Below are some entries. Copy each line that holds the string "Immm".

----- Data supplied

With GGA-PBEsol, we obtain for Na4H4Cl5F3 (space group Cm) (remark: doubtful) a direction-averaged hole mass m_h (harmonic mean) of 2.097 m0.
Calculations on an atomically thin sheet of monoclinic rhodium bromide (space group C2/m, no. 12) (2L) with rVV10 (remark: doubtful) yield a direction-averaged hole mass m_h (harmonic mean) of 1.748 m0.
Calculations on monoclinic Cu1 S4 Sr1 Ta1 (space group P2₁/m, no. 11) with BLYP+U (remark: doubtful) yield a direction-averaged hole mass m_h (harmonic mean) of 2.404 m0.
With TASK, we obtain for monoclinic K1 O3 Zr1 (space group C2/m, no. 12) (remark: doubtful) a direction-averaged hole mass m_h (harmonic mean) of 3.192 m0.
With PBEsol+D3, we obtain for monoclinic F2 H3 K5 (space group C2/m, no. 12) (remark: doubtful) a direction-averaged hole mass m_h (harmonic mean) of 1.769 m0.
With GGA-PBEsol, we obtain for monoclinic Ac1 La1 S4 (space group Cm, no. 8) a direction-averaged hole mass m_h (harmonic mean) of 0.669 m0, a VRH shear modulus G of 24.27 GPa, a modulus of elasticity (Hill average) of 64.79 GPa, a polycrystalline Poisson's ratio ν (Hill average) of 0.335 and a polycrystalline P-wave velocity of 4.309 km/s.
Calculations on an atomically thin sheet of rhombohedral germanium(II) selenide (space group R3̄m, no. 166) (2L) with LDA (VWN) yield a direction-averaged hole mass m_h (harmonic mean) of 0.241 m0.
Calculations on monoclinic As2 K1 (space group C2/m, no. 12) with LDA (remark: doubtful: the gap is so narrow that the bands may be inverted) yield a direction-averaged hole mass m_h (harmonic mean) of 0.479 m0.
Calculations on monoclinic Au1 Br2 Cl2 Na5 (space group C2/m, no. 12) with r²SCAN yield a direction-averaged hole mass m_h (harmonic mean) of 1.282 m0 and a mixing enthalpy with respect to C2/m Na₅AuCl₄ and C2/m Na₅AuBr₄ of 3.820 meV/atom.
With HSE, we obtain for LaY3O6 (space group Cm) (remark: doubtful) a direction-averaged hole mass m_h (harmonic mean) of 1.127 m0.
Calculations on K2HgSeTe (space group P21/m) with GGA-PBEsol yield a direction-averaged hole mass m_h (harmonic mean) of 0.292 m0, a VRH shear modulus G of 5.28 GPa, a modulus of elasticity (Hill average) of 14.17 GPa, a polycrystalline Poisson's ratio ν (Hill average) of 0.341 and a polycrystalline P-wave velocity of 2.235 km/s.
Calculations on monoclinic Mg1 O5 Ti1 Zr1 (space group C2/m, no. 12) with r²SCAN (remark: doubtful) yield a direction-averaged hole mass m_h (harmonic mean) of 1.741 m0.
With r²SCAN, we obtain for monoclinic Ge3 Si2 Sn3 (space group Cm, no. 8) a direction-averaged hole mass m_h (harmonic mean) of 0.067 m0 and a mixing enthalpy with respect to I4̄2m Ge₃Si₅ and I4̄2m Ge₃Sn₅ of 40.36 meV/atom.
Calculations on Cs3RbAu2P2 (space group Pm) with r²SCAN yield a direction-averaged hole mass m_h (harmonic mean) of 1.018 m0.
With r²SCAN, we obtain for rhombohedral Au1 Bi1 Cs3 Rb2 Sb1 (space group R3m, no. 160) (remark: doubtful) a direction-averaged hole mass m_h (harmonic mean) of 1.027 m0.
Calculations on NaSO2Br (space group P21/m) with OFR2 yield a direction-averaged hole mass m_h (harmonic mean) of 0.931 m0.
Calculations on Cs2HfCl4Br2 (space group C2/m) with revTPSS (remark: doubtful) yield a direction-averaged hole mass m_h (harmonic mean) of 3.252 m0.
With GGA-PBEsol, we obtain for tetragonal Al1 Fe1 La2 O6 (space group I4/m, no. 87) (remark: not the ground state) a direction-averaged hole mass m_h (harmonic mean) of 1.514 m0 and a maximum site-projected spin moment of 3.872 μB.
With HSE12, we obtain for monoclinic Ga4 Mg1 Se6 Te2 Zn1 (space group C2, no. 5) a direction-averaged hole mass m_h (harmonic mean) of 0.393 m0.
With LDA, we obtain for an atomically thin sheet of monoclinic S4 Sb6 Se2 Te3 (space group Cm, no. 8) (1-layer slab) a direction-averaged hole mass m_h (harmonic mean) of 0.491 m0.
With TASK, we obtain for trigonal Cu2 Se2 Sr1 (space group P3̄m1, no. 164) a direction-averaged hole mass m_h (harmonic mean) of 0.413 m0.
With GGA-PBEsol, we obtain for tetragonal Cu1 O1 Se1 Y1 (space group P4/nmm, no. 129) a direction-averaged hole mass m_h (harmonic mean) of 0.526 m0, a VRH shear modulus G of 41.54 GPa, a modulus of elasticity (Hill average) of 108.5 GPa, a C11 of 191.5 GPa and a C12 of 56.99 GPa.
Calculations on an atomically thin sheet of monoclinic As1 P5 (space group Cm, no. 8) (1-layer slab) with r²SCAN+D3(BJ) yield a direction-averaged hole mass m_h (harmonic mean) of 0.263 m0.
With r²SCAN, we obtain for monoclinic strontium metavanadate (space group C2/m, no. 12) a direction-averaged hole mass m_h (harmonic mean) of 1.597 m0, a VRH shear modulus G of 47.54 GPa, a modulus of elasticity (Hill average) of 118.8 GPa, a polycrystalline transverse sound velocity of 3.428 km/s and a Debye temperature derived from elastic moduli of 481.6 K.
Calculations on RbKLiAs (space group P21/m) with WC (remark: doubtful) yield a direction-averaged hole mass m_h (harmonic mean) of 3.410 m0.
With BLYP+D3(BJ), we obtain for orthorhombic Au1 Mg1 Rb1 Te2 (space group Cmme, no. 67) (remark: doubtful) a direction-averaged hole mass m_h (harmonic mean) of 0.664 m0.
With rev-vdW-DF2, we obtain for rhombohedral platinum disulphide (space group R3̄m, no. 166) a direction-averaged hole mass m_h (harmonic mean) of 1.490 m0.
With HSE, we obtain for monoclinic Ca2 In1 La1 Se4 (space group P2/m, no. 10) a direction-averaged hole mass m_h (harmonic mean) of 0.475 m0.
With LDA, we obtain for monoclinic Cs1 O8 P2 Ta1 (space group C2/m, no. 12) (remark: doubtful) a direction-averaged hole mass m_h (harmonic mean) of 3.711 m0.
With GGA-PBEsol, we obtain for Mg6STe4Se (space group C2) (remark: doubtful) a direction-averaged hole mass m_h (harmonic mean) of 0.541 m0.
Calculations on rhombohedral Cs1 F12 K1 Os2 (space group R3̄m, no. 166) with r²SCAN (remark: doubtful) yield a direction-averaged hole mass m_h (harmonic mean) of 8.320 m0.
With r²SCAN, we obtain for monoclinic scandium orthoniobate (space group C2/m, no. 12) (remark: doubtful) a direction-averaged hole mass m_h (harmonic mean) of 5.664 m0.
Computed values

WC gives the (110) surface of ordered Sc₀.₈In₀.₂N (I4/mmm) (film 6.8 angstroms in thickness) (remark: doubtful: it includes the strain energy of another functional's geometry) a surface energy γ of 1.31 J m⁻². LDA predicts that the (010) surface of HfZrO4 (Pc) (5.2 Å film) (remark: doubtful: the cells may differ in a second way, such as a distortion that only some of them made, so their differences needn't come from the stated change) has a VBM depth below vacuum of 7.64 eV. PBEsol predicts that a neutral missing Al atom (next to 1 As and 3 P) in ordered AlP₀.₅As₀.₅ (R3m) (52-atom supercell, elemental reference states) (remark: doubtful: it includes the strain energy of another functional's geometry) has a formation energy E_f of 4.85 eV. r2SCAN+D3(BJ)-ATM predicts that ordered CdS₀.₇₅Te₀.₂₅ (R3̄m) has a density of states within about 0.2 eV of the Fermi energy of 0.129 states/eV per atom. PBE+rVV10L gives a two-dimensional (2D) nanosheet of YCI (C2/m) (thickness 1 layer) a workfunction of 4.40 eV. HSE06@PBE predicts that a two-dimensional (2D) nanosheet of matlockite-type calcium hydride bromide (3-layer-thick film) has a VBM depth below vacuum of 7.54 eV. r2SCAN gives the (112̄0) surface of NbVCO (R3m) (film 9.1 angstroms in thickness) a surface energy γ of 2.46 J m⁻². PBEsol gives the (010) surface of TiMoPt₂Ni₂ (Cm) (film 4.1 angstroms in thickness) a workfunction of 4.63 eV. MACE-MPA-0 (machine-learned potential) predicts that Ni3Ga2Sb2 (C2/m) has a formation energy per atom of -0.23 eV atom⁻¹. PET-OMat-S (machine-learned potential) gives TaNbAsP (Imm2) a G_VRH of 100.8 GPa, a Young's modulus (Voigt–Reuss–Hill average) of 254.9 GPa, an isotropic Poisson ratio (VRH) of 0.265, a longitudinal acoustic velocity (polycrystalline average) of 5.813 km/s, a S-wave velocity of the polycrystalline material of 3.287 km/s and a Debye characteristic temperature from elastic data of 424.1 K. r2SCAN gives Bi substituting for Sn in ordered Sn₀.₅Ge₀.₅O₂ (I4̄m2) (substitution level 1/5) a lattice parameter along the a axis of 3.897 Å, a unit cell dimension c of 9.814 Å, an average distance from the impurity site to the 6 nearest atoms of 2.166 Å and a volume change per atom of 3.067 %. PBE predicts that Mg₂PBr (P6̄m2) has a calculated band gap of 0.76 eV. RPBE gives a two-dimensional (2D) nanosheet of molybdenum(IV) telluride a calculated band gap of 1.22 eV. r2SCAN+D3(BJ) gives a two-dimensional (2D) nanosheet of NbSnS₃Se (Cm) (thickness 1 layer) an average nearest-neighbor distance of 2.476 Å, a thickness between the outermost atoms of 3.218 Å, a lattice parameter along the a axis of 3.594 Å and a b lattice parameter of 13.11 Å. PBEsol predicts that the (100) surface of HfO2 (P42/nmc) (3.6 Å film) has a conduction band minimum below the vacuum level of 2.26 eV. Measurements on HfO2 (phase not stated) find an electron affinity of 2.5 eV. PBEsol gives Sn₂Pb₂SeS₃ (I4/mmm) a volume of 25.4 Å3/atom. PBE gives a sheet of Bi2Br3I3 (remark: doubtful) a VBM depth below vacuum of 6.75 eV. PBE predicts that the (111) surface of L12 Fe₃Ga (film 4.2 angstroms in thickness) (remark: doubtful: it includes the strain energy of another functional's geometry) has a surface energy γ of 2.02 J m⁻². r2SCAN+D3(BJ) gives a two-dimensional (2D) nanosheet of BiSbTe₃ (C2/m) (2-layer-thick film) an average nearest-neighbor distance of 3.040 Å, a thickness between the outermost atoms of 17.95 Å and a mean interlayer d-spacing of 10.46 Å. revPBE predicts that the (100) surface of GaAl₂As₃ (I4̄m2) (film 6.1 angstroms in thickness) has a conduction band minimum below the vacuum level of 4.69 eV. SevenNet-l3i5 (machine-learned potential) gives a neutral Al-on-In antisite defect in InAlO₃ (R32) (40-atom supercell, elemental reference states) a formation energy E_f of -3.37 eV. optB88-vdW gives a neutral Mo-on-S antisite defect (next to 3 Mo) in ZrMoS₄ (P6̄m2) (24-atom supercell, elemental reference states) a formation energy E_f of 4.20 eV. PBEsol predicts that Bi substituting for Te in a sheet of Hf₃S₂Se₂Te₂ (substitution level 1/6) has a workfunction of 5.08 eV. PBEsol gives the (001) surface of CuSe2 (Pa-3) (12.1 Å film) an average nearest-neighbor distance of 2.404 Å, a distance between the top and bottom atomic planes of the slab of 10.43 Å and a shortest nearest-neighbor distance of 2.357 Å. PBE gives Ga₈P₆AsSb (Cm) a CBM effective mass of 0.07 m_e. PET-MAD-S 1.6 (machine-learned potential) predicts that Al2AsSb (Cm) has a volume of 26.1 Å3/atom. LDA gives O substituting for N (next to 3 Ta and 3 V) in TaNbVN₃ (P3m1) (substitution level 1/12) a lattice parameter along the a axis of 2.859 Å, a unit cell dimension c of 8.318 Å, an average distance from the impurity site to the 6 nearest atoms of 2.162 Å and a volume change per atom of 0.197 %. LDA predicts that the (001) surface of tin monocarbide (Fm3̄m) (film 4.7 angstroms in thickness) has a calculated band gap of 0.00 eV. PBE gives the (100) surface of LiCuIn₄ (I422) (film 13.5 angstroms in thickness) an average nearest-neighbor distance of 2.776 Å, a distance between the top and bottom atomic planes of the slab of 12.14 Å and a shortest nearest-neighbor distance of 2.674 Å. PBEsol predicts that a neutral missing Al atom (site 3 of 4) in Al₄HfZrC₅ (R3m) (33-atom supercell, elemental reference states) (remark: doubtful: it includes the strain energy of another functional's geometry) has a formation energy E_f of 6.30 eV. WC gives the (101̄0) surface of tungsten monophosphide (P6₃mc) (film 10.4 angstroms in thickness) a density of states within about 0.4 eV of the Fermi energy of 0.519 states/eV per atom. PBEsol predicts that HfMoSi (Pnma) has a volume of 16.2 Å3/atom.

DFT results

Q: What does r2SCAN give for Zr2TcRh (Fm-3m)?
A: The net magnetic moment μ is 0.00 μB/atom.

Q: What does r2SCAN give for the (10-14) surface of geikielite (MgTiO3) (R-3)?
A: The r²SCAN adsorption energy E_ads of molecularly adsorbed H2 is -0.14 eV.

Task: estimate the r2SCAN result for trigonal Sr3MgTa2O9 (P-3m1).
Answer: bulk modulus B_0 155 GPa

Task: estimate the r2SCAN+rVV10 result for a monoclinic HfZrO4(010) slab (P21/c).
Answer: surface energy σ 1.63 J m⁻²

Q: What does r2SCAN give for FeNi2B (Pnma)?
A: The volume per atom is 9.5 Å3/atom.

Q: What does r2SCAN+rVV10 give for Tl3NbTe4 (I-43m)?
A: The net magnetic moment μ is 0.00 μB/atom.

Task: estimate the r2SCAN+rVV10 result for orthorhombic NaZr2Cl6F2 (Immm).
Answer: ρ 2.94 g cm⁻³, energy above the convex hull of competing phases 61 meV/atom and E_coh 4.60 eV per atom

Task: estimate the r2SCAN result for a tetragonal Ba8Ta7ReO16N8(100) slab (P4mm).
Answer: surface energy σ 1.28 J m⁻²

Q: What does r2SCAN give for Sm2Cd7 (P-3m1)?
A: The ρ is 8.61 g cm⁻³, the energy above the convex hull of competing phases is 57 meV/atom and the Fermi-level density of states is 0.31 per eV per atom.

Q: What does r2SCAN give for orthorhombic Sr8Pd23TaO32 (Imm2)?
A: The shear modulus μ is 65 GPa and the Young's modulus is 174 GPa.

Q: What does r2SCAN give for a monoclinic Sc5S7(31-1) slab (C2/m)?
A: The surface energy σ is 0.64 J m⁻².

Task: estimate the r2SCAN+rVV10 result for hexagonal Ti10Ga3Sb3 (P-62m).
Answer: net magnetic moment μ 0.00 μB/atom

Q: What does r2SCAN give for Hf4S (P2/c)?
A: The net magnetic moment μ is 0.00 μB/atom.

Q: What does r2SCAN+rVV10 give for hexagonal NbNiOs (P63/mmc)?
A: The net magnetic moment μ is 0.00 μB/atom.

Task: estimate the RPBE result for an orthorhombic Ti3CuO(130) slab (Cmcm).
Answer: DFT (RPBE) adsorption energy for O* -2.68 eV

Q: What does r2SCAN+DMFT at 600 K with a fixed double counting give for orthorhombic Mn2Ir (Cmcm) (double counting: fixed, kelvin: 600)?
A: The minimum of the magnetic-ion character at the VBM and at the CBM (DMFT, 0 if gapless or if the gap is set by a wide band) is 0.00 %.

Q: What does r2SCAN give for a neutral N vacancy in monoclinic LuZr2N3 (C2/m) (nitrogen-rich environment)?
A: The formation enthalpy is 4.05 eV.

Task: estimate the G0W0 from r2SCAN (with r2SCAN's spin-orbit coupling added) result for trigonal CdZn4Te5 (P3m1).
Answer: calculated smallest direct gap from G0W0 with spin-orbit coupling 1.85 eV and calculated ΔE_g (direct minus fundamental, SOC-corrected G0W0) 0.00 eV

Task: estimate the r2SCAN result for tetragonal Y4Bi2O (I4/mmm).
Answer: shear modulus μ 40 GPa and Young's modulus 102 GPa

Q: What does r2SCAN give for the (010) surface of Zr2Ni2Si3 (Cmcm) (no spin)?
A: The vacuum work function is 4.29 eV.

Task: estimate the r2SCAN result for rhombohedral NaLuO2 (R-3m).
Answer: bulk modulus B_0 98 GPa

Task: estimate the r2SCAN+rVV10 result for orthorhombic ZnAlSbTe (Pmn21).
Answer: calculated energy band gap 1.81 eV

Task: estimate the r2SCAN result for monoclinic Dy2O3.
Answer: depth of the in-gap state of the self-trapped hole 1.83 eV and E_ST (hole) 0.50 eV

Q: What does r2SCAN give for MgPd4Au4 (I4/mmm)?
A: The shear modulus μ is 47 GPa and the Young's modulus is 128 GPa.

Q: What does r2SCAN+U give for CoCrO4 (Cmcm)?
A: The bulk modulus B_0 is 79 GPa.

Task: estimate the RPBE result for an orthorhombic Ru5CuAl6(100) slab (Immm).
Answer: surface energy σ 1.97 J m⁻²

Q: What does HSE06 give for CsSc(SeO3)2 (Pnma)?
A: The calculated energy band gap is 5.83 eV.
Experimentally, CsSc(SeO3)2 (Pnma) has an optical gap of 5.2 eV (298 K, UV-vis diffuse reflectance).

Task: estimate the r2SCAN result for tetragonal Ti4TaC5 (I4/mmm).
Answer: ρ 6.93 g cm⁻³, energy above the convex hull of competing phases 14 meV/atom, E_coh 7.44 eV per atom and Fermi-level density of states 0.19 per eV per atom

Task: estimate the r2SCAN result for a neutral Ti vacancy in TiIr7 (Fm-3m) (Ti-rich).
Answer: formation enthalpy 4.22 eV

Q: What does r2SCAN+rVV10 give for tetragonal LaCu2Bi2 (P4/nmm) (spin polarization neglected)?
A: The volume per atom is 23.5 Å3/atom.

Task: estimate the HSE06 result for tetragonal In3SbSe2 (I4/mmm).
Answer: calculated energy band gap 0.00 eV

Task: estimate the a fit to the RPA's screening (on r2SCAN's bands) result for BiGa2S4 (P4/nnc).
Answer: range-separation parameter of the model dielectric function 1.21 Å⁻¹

----------

**Response to this task:**
Task: estimate the r2SCAN+rVV10 result for orthorhombic NaZr2Cl6F2 (Immm).
Task: estimate the RPBE result for an orthorhombic Ru5CuAl6(100) slab (Immm).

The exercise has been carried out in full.